His friend signed him up for the farmersonly.com website, which, as the name suggests, caters to farmers.

Despite being hesitant to try the website, Nichols, 64, eventually met Carla, 59, who grew up on a farm and manages a fertilizer plant in Kansas.

After talking with her by phone for two weeks, Nichols flew 800 miles to Downs, Kan., to meet Carla, who had been a widow for four years following a 34-year marriage.

Sparks flew and he proposed that first weekend.

They married two months later, and Nichols calls the marriage "the greatest thing since God put a pocket on a shirt."

The couple's story is representative of a growing number of rural couples who have met through farmers-only dating websites and married as a result. More than a dozen websites help match farmers, ranchers, cowboys, cowgirls, horse lovers -- and even English farmers -- on the Internet.

Founded in 2005 with the goal of helping match single farmers, ranchers and other people who share values associated with country living, the farmersonly.com website now has 400,000 registrants from every state, spokesperson Jill Spiekerman said.

The website claims responsibility for about one marriage per week, said Spiekerman, who was raised on a farm in Michigan and lived on a farm in Iowa.

She credits the success of the site with attracting people who have one thing in common: They share the same love of farming and the country lifestyle.

"A lot of people are meeting their special someone ... because of those core agricultural values they share," she said. "I talked to a lady in rural New York who is an equine dentist. Imagine trying to explain that to a gentlemen you met for the first time who doesn't know anything about agriculture. That's tough."

Spiekerman said she has spoken with many successful couples, including a woman from New Mexico who met a man from Kansas through the site and a man from Colorado who met a woman from Texas.

"They each say the same thing: 'We never would have met without this service because we live (several) states away,'" she said.

==========

* _Your instructions_
According to the article on dating websites for farmers, how far did Nichols fly to meet Carla in Downs, Kan.?

* _Entries shown_
==========

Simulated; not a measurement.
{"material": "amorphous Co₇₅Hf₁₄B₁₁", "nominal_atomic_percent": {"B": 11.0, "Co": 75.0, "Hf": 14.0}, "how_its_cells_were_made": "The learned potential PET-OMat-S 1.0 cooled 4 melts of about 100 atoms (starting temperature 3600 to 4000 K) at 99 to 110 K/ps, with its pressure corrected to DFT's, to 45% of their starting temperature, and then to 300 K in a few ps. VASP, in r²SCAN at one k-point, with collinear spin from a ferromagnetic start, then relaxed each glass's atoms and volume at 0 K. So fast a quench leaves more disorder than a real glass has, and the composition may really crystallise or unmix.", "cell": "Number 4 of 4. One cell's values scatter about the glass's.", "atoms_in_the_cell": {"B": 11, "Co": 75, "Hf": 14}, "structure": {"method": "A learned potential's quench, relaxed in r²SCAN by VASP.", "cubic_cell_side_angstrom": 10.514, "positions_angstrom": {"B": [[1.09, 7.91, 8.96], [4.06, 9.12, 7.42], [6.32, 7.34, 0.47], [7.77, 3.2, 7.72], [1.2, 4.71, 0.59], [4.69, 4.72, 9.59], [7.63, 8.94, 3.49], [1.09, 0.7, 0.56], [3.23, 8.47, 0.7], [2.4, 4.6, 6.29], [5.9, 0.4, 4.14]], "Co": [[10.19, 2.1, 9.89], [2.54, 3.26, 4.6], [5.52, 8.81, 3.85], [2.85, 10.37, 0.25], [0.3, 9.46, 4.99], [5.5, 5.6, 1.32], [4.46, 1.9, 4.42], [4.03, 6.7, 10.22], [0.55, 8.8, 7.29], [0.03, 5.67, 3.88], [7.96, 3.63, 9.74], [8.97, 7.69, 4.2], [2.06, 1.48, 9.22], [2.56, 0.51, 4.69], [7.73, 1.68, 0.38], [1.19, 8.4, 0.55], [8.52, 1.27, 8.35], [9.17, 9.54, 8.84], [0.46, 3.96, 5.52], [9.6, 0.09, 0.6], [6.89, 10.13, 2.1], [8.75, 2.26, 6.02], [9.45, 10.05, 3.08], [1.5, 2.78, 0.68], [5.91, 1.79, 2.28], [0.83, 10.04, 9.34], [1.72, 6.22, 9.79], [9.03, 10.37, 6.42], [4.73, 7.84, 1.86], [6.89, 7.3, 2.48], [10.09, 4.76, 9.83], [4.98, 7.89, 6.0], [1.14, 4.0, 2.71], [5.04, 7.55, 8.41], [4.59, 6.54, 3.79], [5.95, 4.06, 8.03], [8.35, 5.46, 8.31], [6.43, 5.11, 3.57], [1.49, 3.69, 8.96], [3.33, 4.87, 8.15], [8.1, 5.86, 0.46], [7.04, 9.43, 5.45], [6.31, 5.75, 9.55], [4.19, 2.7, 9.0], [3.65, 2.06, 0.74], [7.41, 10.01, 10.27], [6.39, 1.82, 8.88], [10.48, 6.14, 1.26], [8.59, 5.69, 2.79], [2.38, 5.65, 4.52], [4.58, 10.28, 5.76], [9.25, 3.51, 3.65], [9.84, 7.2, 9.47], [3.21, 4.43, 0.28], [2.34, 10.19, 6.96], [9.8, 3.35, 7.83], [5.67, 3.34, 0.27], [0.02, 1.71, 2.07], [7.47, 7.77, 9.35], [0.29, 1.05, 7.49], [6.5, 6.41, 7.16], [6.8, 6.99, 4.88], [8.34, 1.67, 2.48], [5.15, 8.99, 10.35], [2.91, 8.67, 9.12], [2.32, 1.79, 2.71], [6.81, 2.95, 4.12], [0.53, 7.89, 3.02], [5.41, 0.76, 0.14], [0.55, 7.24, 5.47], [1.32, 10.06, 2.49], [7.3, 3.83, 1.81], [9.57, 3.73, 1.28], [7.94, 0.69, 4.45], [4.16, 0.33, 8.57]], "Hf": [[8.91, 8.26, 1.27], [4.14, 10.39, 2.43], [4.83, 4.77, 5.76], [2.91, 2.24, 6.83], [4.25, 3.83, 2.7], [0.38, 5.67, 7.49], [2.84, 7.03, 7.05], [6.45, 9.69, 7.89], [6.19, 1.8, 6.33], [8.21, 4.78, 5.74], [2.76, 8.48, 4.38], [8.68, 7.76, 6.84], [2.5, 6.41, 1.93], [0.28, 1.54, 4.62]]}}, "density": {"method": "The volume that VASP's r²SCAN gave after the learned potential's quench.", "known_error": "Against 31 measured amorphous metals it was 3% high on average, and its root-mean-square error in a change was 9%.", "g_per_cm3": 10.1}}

==========

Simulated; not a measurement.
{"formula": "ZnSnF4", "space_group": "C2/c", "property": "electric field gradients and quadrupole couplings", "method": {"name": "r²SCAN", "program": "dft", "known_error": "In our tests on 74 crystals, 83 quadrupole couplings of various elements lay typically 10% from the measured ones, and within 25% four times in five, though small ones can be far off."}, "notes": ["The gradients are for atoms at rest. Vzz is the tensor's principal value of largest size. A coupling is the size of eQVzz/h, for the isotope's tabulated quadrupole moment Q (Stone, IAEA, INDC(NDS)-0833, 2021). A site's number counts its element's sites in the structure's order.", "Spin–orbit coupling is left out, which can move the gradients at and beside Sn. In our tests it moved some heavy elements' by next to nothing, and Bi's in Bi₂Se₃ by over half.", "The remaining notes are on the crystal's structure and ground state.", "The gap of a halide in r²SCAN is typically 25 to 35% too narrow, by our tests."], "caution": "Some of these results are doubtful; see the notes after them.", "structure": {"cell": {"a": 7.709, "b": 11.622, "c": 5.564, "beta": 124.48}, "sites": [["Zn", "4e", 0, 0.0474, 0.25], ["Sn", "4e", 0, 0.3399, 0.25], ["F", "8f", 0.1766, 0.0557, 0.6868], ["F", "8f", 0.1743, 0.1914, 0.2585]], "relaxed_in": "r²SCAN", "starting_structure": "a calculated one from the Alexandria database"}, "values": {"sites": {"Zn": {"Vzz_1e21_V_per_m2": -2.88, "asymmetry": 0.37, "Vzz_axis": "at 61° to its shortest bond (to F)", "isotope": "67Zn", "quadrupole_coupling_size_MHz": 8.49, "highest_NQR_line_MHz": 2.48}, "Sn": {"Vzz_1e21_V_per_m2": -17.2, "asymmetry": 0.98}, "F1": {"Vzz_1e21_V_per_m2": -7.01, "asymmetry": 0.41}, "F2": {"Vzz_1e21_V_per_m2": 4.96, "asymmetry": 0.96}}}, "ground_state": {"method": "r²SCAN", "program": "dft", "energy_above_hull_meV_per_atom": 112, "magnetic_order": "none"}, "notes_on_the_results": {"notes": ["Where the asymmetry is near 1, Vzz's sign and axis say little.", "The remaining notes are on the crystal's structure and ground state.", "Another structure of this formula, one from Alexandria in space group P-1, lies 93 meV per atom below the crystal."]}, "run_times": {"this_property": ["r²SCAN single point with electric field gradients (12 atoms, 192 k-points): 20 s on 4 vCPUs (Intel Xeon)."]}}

==========

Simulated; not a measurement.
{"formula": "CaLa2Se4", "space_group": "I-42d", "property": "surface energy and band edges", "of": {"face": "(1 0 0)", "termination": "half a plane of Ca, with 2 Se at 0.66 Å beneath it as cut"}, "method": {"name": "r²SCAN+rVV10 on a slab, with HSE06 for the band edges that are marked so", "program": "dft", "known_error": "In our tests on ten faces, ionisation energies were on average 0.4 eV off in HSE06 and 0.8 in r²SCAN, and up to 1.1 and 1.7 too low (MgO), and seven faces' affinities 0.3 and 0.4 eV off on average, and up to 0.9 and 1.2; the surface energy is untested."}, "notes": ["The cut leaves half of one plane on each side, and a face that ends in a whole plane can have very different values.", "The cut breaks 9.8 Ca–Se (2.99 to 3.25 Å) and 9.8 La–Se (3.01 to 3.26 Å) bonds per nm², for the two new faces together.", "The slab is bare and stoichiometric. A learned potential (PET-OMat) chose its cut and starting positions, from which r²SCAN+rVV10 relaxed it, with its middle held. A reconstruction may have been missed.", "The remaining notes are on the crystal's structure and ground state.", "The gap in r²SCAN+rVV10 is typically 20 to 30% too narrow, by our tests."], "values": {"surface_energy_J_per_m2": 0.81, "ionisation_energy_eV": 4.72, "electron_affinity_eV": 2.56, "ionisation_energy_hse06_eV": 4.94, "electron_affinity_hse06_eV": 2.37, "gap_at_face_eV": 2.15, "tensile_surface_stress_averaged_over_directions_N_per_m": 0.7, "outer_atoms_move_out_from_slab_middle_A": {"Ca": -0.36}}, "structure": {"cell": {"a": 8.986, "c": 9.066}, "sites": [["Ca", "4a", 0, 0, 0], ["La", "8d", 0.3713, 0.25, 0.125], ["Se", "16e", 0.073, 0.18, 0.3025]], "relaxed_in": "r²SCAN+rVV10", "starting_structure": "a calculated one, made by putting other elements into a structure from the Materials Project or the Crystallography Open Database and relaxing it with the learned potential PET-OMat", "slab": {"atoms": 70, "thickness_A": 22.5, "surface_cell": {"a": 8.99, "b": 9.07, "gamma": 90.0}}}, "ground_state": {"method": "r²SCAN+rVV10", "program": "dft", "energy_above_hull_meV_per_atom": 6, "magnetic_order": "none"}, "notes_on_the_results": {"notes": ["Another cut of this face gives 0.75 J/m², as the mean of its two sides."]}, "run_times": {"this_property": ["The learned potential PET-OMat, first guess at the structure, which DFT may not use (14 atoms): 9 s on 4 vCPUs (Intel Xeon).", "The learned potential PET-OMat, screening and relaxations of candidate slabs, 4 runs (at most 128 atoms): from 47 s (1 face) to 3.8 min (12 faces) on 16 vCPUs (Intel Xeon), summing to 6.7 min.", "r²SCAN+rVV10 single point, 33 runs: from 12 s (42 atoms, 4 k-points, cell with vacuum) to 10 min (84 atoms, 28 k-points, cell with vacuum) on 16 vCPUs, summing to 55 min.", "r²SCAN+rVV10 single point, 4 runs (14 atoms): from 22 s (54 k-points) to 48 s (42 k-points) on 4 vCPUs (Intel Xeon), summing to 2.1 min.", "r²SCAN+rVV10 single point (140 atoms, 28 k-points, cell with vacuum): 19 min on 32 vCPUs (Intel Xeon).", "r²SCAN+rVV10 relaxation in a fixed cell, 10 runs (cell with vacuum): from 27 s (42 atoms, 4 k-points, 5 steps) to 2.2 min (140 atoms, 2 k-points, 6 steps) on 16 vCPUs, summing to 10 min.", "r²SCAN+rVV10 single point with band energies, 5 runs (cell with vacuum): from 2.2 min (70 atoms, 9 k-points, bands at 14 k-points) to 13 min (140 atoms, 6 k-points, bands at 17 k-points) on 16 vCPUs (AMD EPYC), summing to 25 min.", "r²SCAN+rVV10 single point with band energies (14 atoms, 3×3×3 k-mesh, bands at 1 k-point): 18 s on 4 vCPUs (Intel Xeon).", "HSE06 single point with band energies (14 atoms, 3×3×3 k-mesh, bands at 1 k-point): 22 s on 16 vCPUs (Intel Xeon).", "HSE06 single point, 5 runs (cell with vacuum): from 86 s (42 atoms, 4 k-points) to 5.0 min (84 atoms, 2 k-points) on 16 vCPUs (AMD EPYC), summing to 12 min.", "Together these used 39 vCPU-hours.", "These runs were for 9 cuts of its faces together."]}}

==========

* _Written reply_
800 miles